========
Overview
========


Generative topographic mapping (GTM) is a probabilisitc dimensionality reduction algorithm introduced by `Bishop, Svensen and Williams <https://www.microsoft.com/en-us/research/wp-content/uploads/1998/01/bishop-gtm-ncomp-98.pdf>`_, which can also be used for classification and regression using class maps or activity landscapes: 

.. altair-plot::
        :hide-code:  

        from ugtm import eGTM, eGTC
        import numpy as np
        import altair as alt
        import pandas as pd
        from sklearn import datasets
        from sklearn import preprocessing
        from sklearn import decomposition
        from sklearn import metrics
        from sklearn import model_selection

        iris = datasets.load_iris()
        X = iris.data 
        y = iris.target

        # standardize 
        scaler = preprocessing.StandardScaler()
        X = scaler.fit_transform(X)

        # Construct class map 
        gtc = eGTC(prior="equiprobable") 
        gtc = gtc.fit(X,y)

        points = eGTM().fit(X).transform(X)

        df = pd.DataFrame(points, columns=["x1", "x2"])
        df['original label'] = iris.target_names[y]

        dfclassmap = pd.DataFrame(gtc.optimizedModel.matX, columns=["x1", "x2"]) 
        dfclassmap["predicted node label"] = iris.target_names[gtc.node_label]
        dfclassmap["probability of predominant class"] = np.max(gtc.node_probabilities,axis=1) 

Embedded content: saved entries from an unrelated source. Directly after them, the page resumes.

Calculated properties

Task: estimate the GGA-PBE result for Pb2SSe (R-3m).
Answer: theoretical density 7.677 g/cm^3, average nearest-neighbor distance 3.032 angstrom, lattice constant a 4.315 angstrom, c-axis lattice parameter 21.14 angstrom and shortest distance between lead and a neighbouring atom 3.013 angstrom

Q: What does r²SCAN give for Zr$_{4}$CrC$_{2}$N$_{3}$ (I4/mmm, No. 139)?
A: The theoretical density is 6.660 g/cm^3, the average nearest-neighbor distance is 2.201 angstrom, the lattice constant a is 3.260 angstrom, the c-axis lattice parameter is 22.66 angstrom and the average distance from the Cr site to its 6 nearest neighbors is 2.269 angstrom.

Q: What does GGA-PBE give for Li$_{2}$NbTaO$_{6}$ (R$\bar{3}$, No. 148) (R-3 order with 0% unlike pairs)?
A: The theoretical density is 5.542 g/cm^3, the average nearest-neighbor distance is 1.960 angstrom, the lattice constant a is 5.250 angstrom and the c-axis lattice parameter is 28.90 angstrom.

Q: What does GGA-PBEsol give for La$_{3}$ScIn$_{4}$ (I4mm, No. 107)?
A: The theoretical density is 6.955 g/cm^3, the average nearest-neighbor distance is 3.166 angstrom, the lattice constant a is 7.064 angstrom, the c-axis lattice parameter is 8.814 angstrom and the average distance from the Sc site to its 13 nearest neighbors is 3.435 angstrom.

Task: estimate the r²SCAN result for SrAl2NbO6 (I-42m).
Answer: theoretical density 5.494 g/cm^3, average nearest-neighbor distance 1.979 angstrom, lattice constant a 5.136 angstrom, c-axis lattice parameter 7.572 angstrom and average distance from the Nb site to its 4 nearest neighbors 2.090 angstrom

Q: What does r²SCAN give for Mg$_{2}$Sb$_{3}$AsO$_{12}$ (Cmm2, No. 35)?
A: The theoretical density is 5.845 g/cm^3, the average nearest-neighbor distance is 1.933 angstrom, the lattice constant a is 6.507 angstrom, the length of lattice vector b is 6.528 angstrom, the c-axis lattice parameter is 9.106 angstrom and the average distance from the As site to its 6 nearest neighbors is 1.855 angstrom.

Task: estimate the GGA-PBEsol result for In$_{2}$GaSbAs$_{2}$ (Cm, No. 8).
Answer: theoretical density 5.593 g/cm^3, average nearest-neighbor distance 2.559 angstrom, lattice constant a 14.28 angstrom, length of lattice vector b 4.299 angstrom, c-axis lattice parameter 6.092 angstrom and lattice angle β of the conventional cell 115.0 °

Q: What does GGA-PBE give for CaCdSn$_{2}$ (P4/mmm, No. 123)?
A: The theoretical density is 6.157 g/cm^3, the average nearest-neighbor distance is 3.317 angstrom, the lattice constant a is 4.784 angstrom, the c-axis lattice parameter is 4.595 angstrom and the average distance from the Cd site to its 12 nearest neighbors is 3.339 angstrom.

Q: What does GGA-PBE give for Fe6AlPN2 (I-42m)?
A: The theoretical density is 6.857 g/cm^3, the average nearest-neighbor distance is 1.989 angstrom, the lattice constant a is 5.146 angstrom, the c-axis lattice parameter is 7.700 angstrom and the average distance from the P site to its 8 nearest neighbors is 2.388 angstrom.

Measurements on SbK3 (Fm-3m) find a density of 2.59 g/cm³ (cubic, BiF3 type, X-ray density) and a = 8.5 Å (cubic DO3).
Q: What does GGA-PBE give for cubic SbK$_{3}$ (Fm$\bar{3}$m, No. 225)?
A: The theoretical density is 2.584 g/cm^3, the average nearest-neighbor distance is 3.681 angstrom, the lattice constant a is 8.502 angstrom and the average distance from the Sb site to its 8 nearest neighbors is 3.681 angstrom.

Task: estimate the GGA-PBE result for VNi3N (Pm-3m).
Answer: theoretical density 7.332 g/cm^3, average nearest-neighbor distance 2.054 angstrom, lattice constant a 3.793 angstrom and average distance from the Ni site to its 2 nearest neighbors 1.897 angstrom

Experimentally, SiC (2H wurtzite, P63mc) has a density of 3.2 g/cm³ (single crystal, X-ray density, X-ray diffraction).
Q: What does GGA-PBEsol give for SiC (P3m1, No. 156)?
A: The theoretical density is 3.192 g/cm^3, the average nearest-neighbor distance is 1.804 angstrom, the lattice constant a is 2.718 angstrom, the c-axis lattice parameter is 9.785 angstrom and the average distance from the C site to its 4 nearest neighbors is 1.692 angstrom.

Task: estimate the GGA-PBEsol result for Heusler FeCo$_{2}$Ge (Fm$\bar{3}$m, No. 225).
Answer: theoretical density 9.082 g/cm^3

In the lab, CdAl2S4 (Fd-3m) shows a density of 3.65 g/cm³ (spinel, phase made at high pressure) and a = 10.24 Å (spinel, phase made at high pressure).
Q: What does GGA-PBEsol give for spinel CdAl$_{2}$S$_{4}$?
A: The theoretical density is 3.631 g/cm^3, the average nearest-neighbor distance is 2.433 angstrom, the lattice constant a is 10.25 angstrom and the average distance from the Al site to its 6 nearest neighbors is 2.426 angstrom.

Q: What does PBE+D3(BJ) give for AuScSSe (P3m1, No. 156)?
A: The theoretical density is 6.221 g/cm^3, the average nearest-neighbor distance is 2.489 angstrom, the lattice constant a is 4.218 angstrom and the mean distance between the Sc site and its first-shell neighbors is 2.403 angstrom.

When GeO2 (P42/mnm) is measured, the density is 6.3 g/cm³ (tetragonal) and a = 4.396 Å (298 K, X-ray powder diffraction).
Task: estimate the GGA-PBEsol result for rutile GeO$_{2}$.
Answer: theoretical density 6.164 g/cm^3, average nearest-neighbor distance 1.883 angstrom, lattice constant a 4.422 angstrom, c-axis lattice parameter 2.883 angstrom and shortest distance between germanium and a neighbouring atom 1.883 angstrom

Q: What does GGA-PBE give for Zr4CN3 (Pm-3m)?
A: The theoretical density is 7.034 g/cm^3, the average nearest-neighbor distance is 2.312 angstrom, the lattice constant a is 4.624 angstrom and the average distance from the Zr site to its 6 nearest neighbors is 2.312 angstrom.

In experiments on AlAs (cubic, F-43m), the density is 3.76 g/cm³ (300 K).
Task: estimate the GGA-PBEsol result for wurtzite AlAs (P6$_{3}$mc, No. 186).
Answer: theoretical density 3.692 g/cm^3, average nearest-neighbor distance 2.457 angstrom, lattice constant a 4.008 angstrom, c-axis lattice parameter 6.588 angstrom and shortest distance between aluminum and a neighbouring atom 2.457 angstrom

Measurements on NaPF6 (Fm-3m) find a density of 2.369 g/cm³ (298 K).
Task: estimate the GGA-PBEsol result for NaPF6 (R-3).
Answer: theoretical density 2.643 g/cm^3, average nearest-neighbor distance 1.713 angstrom, c-axis lattice parameter 13.68 angstrom and average distance from the P site to its 6 nearest neighbors 1.628 angstrom

As measured, Be12Mn (I4/mmm) has a density of 2.403 g/cm³ (X-ray density) and a = 7.276, c = 4.256 Å (ThMn12 type).
Task: estimate the GGA-PBE result for Be$_{12}$Mn (I4/mmm, No. 139).
Answer: theoretical density 2.538 g/cm^3, average nearest-neighbor distance 2.143 angstrom, lattice constant a 7.192 angstrom, c-axis lattice parameter 4.127 angstrom and average distance from the Mn site to its 20 nearest neighbors 2.619 angstrom

Measurements on RbBe2BO3F2 (R32) find a = 4.439, c = 19.82 Å (293 K, diffraction).
Task: estimate the GGA-PBEsol result for RbBe$_{2}$BO$_{3}$F$_{2}$ (R32, No. 155).
Answer: theoretical density 2.940 g/cm^3, average nearest-neighbor distance 1.609 angstrom, lattice constant a 4.448 angstrom, c-axis lattice parameter 19.81 angstrom and average distance from the Rb site to its 6 nearest neighbors 2.835 angstrom

Q: What does PBE+D3(BJ) give for Bi2SSeTe (R3m) (R3m order with 50% unlike pairs)?
A: The theoretical density is 7.522 g/cm^3, the average nearest-neighbor distance is 2.916 angstrom, the lattice constant a is 8.342 angstrom and the c-axis lattice parameter is 28.86 angstrom.

Q: What does GGA-PBEsol give for Pb$_{2}$ZrHfO$_{6}$ (P4mm, No. 99)?
A: The theoretical density is 9.115 g/cm^3, the average nearest-neighbor distance is 2.134 angstrom, the lattice constant a is 4.107 angstrom, the c-axis lattice parameter is 8.425 angstrom and the average distance from the Hf site to its 6 nearest neighbors is 2.077 angstrom.

Q: What does GGA-PBEsol give for CaMgS$_{2}$ (R$\bar{3}$m, No. 166)?
A: The theoretical density is 2.695 g/cm^3, the average nearest-neighbor distance is 2.670 angstrom, the lattice constant a is 3.828 angstrom, the c-axis lattice parameter is 18.71 angstrom and the average distance from the Ca site to its 6 nearest neighbors is 2.781 angstrom.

        # Classification map
        ch1 = alt.Chart(dfclassmap).mark_square().encode(
            x='x1',
            y='x2',
            color=alt.Color('predicted node label:N',legend=alt.Legend(title="label")),
            size=alt.value(80),
            opacity='probability of predominant class',
            tooltip=['x1','x2', 'predicted node label:N', 'probability of predominant class']
        ).properties(title = "GTM class map: iris dataset",
                     width = 200, height = 200)

        ch2 = alt.Chart(df).mark_circle(stroke="grey").encode(
           x='x1',
           y='x2',
           color=alt.Color('original label:N',legend=alt.Legend(title="label")),
           tooltip=['original label','x1','x2']
        )

        chr3 = ch1 + ch2
        chr3.configure_axis(grid=False).configure_view(strokeOpacity=0)

ugtm v2.0 provides sklearn-compatible GTM transformer (eGTM), GTM classifier (eGTC) and GTM regressor (eGTR)::


        from ugtm import eGTM, eGTC, eGTR
        import numpy as np

        # Dummy train and test
        X_train = np.random.randn(100, 50)
        X_test = np.random.randn(50, 50)
        y_train = np.random.choice([1, 2, 3], size=100)

        # GTM transformer
        transformed = eGTM().fit(X_train).transform(X_test)

        # Predict new labels using GTM classifier (GTC)
        predicted_labels = eGTC().fit(X_train, y_train).predict(X_test)

        # Predict new continuous outcomes using GTM regressor (GTR) 
        predicted_labels = eGTR().fit(X_train, y_train).predict(X_test)